**What you have to do:** Could you return the lines below exactly, from the first line up to and including the line that holds "volume 24 Å3/atom"?

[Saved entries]
++++++++++++++++++++
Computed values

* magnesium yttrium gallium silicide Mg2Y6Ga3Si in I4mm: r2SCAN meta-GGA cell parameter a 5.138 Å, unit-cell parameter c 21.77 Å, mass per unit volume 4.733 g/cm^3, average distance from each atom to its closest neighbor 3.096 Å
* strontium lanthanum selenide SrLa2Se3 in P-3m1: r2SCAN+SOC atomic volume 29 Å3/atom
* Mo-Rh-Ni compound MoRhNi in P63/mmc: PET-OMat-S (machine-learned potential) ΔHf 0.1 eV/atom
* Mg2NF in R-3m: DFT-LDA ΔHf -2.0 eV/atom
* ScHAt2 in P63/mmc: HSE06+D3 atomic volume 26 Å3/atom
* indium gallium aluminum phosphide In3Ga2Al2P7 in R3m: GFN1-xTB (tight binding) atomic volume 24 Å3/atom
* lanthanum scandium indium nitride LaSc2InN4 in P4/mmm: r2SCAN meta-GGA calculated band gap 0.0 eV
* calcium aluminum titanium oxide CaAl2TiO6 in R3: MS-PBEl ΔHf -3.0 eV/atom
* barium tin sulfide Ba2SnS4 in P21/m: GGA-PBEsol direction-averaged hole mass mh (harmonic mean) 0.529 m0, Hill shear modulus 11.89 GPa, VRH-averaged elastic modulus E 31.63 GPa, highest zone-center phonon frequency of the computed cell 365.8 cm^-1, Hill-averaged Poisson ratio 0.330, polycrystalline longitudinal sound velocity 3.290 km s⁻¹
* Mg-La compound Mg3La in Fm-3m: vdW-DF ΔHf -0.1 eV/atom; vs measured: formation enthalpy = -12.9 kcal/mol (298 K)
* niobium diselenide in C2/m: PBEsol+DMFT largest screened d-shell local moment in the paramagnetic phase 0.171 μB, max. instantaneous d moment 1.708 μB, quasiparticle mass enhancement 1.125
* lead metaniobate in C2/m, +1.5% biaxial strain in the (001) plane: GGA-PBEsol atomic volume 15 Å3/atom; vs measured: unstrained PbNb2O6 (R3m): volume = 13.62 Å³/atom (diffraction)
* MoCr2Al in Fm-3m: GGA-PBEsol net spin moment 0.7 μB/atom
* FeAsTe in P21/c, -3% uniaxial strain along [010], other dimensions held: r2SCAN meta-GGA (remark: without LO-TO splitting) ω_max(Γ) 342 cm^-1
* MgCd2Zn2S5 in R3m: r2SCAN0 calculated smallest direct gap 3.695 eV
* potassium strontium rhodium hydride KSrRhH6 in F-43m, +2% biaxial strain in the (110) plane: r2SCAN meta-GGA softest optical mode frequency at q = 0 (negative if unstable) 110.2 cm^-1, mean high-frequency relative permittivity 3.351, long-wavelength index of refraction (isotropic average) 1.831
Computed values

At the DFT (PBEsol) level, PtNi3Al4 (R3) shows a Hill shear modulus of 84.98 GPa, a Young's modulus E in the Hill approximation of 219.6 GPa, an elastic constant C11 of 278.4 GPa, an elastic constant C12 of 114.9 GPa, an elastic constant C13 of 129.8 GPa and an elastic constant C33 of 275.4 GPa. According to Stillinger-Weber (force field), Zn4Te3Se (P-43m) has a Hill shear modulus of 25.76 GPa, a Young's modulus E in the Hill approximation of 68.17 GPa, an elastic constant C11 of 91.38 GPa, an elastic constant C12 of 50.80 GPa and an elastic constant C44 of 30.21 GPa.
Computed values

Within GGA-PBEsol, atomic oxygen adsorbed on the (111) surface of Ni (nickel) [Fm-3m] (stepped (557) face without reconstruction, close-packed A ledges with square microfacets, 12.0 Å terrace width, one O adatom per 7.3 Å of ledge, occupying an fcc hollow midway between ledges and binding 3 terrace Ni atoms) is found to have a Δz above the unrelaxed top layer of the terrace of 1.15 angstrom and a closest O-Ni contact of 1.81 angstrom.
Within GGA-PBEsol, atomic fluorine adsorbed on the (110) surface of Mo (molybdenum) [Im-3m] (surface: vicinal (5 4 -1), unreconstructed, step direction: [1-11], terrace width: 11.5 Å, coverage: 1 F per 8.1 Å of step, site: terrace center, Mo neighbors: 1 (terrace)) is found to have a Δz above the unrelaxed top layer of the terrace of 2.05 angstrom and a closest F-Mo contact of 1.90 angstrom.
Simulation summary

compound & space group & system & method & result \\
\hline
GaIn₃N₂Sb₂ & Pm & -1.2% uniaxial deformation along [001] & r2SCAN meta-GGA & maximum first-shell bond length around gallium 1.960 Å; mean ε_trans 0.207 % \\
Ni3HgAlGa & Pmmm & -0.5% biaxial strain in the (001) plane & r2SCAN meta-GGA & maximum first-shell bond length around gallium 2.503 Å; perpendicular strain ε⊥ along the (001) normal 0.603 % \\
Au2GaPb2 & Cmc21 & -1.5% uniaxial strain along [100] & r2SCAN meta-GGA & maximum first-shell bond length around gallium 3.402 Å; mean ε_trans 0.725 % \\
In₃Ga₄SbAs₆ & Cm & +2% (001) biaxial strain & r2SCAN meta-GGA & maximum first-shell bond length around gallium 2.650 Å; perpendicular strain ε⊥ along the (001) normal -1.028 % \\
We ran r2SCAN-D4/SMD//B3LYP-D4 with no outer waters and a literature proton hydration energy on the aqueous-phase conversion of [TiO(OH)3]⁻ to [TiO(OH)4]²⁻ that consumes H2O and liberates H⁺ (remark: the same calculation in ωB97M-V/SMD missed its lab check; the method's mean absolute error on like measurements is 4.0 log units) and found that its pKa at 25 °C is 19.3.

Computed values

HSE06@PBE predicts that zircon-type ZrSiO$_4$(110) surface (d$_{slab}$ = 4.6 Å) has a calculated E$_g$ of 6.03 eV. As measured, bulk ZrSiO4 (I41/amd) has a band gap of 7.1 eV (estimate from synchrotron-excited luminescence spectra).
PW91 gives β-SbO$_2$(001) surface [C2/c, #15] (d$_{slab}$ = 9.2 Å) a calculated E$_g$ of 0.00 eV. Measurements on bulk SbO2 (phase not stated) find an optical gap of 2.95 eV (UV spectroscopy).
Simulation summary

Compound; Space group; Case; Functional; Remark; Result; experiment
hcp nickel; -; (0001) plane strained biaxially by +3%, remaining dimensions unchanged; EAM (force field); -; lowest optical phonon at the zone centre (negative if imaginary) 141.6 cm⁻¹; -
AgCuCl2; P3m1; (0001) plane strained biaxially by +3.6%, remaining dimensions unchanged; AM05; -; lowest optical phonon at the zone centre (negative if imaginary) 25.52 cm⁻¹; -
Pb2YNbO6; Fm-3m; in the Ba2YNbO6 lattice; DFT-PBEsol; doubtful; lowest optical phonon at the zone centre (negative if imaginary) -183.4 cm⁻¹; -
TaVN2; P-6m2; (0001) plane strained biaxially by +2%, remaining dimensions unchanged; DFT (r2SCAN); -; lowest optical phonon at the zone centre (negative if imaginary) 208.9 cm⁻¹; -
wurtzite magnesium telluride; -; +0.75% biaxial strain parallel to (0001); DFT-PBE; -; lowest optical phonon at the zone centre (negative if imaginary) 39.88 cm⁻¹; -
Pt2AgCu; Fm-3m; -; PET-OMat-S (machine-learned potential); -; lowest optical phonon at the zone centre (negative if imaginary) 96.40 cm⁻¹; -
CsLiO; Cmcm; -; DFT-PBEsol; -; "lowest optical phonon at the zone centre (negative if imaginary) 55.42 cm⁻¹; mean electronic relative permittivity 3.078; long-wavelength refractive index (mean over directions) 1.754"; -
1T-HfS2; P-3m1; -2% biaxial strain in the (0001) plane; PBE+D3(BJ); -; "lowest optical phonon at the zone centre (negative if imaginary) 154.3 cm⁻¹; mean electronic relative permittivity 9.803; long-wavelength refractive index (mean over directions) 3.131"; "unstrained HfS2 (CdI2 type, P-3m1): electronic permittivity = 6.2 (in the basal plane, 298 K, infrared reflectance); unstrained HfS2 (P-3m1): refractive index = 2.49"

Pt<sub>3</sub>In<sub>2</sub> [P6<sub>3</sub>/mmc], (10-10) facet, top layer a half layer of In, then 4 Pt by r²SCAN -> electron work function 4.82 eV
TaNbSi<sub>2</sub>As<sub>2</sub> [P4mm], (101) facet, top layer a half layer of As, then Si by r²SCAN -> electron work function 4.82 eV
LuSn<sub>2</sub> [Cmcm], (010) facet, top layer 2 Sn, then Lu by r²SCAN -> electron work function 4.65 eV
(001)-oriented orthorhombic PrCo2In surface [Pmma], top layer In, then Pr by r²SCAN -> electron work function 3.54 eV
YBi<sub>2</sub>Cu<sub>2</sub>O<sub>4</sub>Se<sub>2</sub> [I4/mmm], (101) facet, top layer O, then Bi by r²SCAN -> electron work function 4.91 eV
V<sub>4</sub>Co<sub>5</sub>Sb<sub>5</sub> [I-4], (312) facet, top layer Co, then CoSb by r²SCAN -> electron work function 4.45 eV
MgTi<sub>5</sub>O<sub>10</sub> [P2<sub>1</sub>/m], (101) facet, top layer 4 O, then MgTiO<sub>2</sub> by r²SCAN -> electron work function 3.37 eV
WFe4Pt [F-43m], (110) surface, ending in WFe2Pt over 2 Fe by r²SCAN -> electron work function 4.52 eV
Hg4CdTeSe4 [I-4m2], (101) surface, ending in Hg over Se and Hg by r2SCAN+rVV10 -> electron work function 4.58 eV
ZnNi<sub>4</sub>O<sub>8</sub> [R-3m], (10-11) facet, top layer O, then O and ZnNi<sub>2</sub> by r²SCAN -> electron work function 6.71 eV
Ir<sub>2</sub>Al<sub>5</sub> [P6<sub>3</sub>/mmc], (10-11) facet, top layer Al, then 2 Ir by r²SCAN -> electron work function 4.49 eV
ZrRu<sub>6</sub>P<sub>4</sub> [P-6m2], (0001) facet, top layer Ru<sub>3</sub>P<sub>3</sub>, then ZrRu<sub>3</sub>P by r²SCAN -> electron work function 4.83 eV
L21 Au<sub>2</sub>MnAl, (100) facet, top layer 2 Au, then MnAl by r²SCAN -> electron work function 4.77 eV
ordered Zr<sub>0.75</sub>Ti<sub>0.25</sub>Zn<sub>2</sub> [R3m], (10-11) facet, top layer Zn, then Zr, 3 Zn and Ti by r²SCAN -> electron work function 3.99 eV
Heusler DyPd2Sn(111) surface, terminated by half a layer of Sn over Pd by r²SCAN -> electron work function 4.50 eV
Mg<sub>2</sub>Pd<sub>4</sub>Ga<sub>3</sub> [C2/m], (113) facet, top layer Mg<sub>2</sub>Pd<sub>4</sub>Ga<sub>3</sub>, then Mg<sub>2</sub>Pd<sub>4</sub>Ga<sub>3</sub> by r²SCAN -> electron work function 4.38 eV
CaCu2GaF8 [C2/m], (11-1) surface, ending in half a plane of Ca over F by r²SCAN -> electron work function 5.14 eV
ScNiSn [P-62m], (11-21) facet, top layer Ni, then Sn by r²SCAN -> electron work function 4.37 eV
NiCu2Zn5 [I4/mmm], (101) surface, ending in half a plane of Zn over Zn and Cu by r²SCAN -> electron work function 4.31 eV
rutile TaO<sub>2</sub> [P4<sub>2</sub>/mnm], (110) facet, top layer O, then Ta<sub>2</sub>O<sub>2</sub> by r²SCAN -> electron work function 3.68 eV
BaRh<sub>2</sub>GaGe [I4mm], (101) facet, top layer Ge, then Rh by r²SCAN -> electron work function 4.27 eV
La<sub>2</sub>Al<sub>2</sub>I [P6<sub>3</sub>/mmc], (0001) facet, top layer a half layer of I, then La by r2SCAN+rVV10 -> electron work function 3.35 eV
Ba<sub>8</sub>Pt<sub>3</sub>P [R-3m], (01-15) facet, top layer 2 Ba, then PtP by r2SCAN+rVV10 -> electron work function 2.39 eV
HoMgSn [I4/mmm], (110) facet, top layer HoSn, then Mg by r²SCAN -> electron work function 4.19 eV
++++++++++++++++++++
**Written response:**
Computed values

* magnesium yttrium gallium silicide Mg2Y6Ga3Si in I4mm: r2SCAN meta-GGA cell parameter a 5.138 Å, unit-cell parameter c 21.77 Å, mass per unit volume 4.733 g/cm^3, average distance from each atom to its closest neighbor 3.096 Å
* strontium lanthanum selenide SrLa2Se3 in P-3m1: r2SCAN+SOC atomic volume 29 Å3/atom
* Mo-Rh-Ni compound MoRhNi in P63/mmc: PET-OMat-S (machine-learned potential) ΔHf 0.1 eV/atom
* Mg2NF in R-3m: DFT-LDA ΔHf -2.0 eV/atom
* ScHAt2 in P63/mmc: HSE06+D3 atomic volume 26 Å3/atom
* indium gallium aluminum phosphide In3Ga2Al2P7 in R3m: GFN1-xTB (tight binding) atomic volume 24 Å3/atom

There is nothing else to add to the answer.